For each statement, answer yes or no according to whether it agrees with the guest post on adoption below, and quote the post's deciding words exactly. 1. The post belongs to an Adoption Celebration held in March. 2. The bottle of local beer held 20 ounces. 3. The hotel in Nanchang had minibars.

*Source document*
*** Block opens ***

This guest post by Martha Gillis is a part of January’s Adoption Celebration at MomMostTraveled.com.
Martha Gillis remembers meeting her daughter for the first time in Nanchang, China:
August, 2003
Sure, I did the photo albums, filled in the blanks of the “Yes, You’re Adopted,” book and compiled the greatest how-we-got-you-from-China photo album replete with witty, bold-faced captions. But it kills me that I did not write something for her, or do something more that for a writer in lawyer’s clothing would have been suitable natural or appropriately assuaging the working mother guilt that perniciously rears its ugly head from day to day, a wicked Melrose Place character rising from the dead in his poorly excavated grave.
I wished I had a martini, I said in the company of my old spirits, sans the Guilt Godzilla, because she had yet to arrive. But minibars were non-existent in our cozy hotel in Nanchang, China, and besides, it occurred to me that the social worker, translator, welfare institute director and our child’s caregiver might not feel the love of my party-type vibe. So, I yearned for the 20-ounce bottle of local beer tactically procured while on an earlier one-mile/100 degree walk until its allure was tackled by a more imposing distraction.

*** Block closes ***

*Dataset entries*
*** Block opens ***

RuSiO6 (P-3)
functional: r2SCAN+rVV10
computed VBM–CBM gap: 2.92 eV

half-Heusler MnPtSn (F-43m)
functional: r²SCAN
volume per atom: 19.9 Å^3/atom
lab value: volume = 20.48 Å³/atom (diffraction)

MnV2S3 (R-3c)
functional: r²SCAN
enthalpy of formation: -1.23 eV/atom

Ge2V3S6 (R-3)
functional: r²SCAN
net magnetic moment μ: 0.00 μB per atom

First-principles data

monoclinic CuCdO$_{2}$ (space group #12), temperature: 300 by Boltzmann equation in r²SCAN+U (remark: without scattering by spins) → mean lattice thermal conductivity at 300 K by the Boltzmann equation in r2SCAN+U 12.11 W/(m K), lattice thermal conductivity in its worst direction at 300 K by the Boltzmann equation in r2SCAN+U 8.83 W/(m K), ratio of the best direction's lattice thermal conductivity to the worst's at 300 K by the Boltzmann equation in r2SCAN+U 1.86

Simulation summary

| formula | symmetry | system | method | remark | result | experiment |
|---|---|---|---|---|---|---|
| ClCsITl | P4mm, #99 | (110) facet, 10.2 Å film | HSE06@PBE | - | electron affinity 1.87 eV | - |
| BaO₆SrTiZr | F4̄3m, #216 | nitrogen incorporated on the oxygen sublattice (NO), 8.33% N | PBEsol | doubtful | largest spin moment on one atom 0.458 μB | - |
| Cl₆Cs₂Ir | Fm3̄m, #225 | (111) facet, 11.7 Å film | PBE | - | density of states within about 0.2 eV of the Fermi level 0.768 states/eV per atom; spin polarisation near the Fermi level -87.04 %; largest spin moment on one atom 0.559 μB | - |
| SnPtS4 | C2/m | sheet, 1 layer | PBE+D3(BJ) | - | ionization potential 6.06 eV | - |
| ordered GaP₀.₄Sb₀.₆ | Imm2, #44 | - | r2SCAN | - | volume 25.1 Å³ per atom | - |
| IInTe | P2₁/c, #14 | isolated sheet, 2 layers | r²SCAN+D3(BJ) | - | mean distance to the nearest neighbour 2.755 Å; height between the outermost atoms 12.15 Å; mean spacing of the layers 7.234 Å | - |
| Al₆As₄BiSb | C222, #21 | - | PBE | - | volume 26.4 Å³ per atom | - |
| ordered GaSe₀.₇₅S₀.₂₅ | - | neutral vacant sulfur site (VS) in a sheet, 32-atom cell | PBEsol | doubtful | ionization potential 5.66 eV | - |
| EuS | Fm-3m | - | HSE03 | - | largest spin moment on one atom 6.681 μB | - |
| dhcp Al | - | neutral aluminum vacancy (VAl) (site 2 of 2), 48-atom cell, from the pure elements | MACE-MPA-0 (machine-learned potential) | - | formation energy 0.66 eV | - |
| Ba₂OS | R3̄m, #166 | (112̄0) facet, 6.2 Å film | PBE+D3(BJ) | - | ionization potential 2.79 eV | - |
| Au₂Na₂SeTe | P4mm, #99 | - | PBEsol | - | volume 22.8 Å³ per atom | - |
| CN₅Zr₆ | P3̄m1, #164 | neutral vacant zirconium site (VZr) (site 3 of 3), 36-atom cell, from the pure elements | MACE-MPA-0 (machine-learned potential) | - | formation energy 2.96 eV | - |
| Al₅GaN₃P₃ | P1, #1 | - | SevenNet-0 (machine-learned potential) | - | volume 15.2 Å³ per atom | - |
| C40 TaSi2 | P6222 | (0001) surface, 13.1 Å film | PET-MAD-S 1.6 (machine-learned potential) | - | surface energy 2.25 J/m² | - |
| CaSb₂Zn₂ | - | (101̄1) slab, about 14 Å thick, with Cd for the outermost Zn | r2SCAN | - | ionization potential 4.10 eV | - |
| Ti3VSi2Ge2 | Pmmm | - | r2SCAN | - | density of states within about 0.4 eV of the Fermi level 0.591 states/eV per atom | - |
| NbW₄ | I4/mmm, #139 | neutral vacant tungsten site (VW) (next to 8 W), 25-atom cell, W-rich | SCAN | doubtful: it includes the strain energy of another functional's geometry | formation energy 4.68 eV | - |
| Si3C | P-4m2 | P substituting for C, 1 in 8 | LAK | - | density of states within about 0.4 eV of the Fermi level 0.081 states/eV per atom | - |
| AlAs₂In₂P | Cm, #8 | - | PBE0@PBE | - | calculated band gap 2.10 eV | - |
| ordered Mg₀.₅Cd₀.₅Te | R3m, #160 | - | PET-OMat-S (machine-learned potential) | - | volume 35.4 Å³ per atom | - |
| HfSiO4 | Cmmm | (010) surface, 6.5 Å film | PET-OMAD-S (machine-learned potential) | - | surface energy 1.07 J/m² | - |
| AlGaN₃Sc | P3m1, #156 | (112̄0) facet, 4.8 Å film | MACE-MPA-0+D3(BJ) (machine-learned potential) | - | surface energy 1.89 J/m² | - |
| ordered W₀.₅Mo₀.₅Se₂ | Pmmn, #59 | isolated sheet, 1 layer | HSE06@PBE | - | ionization potential 5.32 eV | - |
| KCuH3 | I4/mcm | Ba substituting for K, 1 in 8 | r2SCAN | - | lattice constant a 5.766 Å; lattice constant c 7.071 Å; mean distance from the doped site to its 12 nearest neighbours 2.756 Å; change in volume per atom 0.705 % | - |
| sphalerite-type CdTe | - | (110) facet, 4.6 Å film | PBEsol | - | electron affinity 3.38 eV | CdTe (F-43m): electron affinity = 4.5 eV (300 K) |
| scheelite LaNbO₄ | - | (001) facet, 5.8 Å film | MACE-MPA-0 (machine-learned potential) | - | surface energy 0.65 J/m² | - |
| ordered CoBr₀.₅Cl₂.₅ | Amm2, #38 | - | LDA | - | hole mass (harmonic mean over directions) 6.019 m_e | - |
| bcc Mo | - | (001) facet, 6.3 Å film | EAM (force field) | - | surface energy 2.47 J/m² | Mo (bcc, Im-3m): mean surface energy = 2.2 J/m² |
| MgTi | Pm3̄m, #221 | (110) facet, 14.1 Å film | PBE | - | work function 2.98 eV | - |
| rutile VO2 | P42/mnm | (100) surface, 11.5 Å film | PBE | - | density of states within about 0.2 eV of the Fermi level 0.458 states/eV per atom; spin polarisation near the Fermi level 97.96 %; largest spin moment on one atom 1.278 μB | - |
| Al₃As₂P | P3m1, #156 | - | MACE-MPA-0+D3(BJ) (machine-learned potential) | - | volume 21.8 Å³ per atom | - |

*** Block closes ***

*Response for this exercise*
1. No: "January’s Adoption Celebration"
2. Yes: "the 20-ounce bottle of local beer"
3. No: "minibars were non-existent in our cozy hotel in Nanchang, China"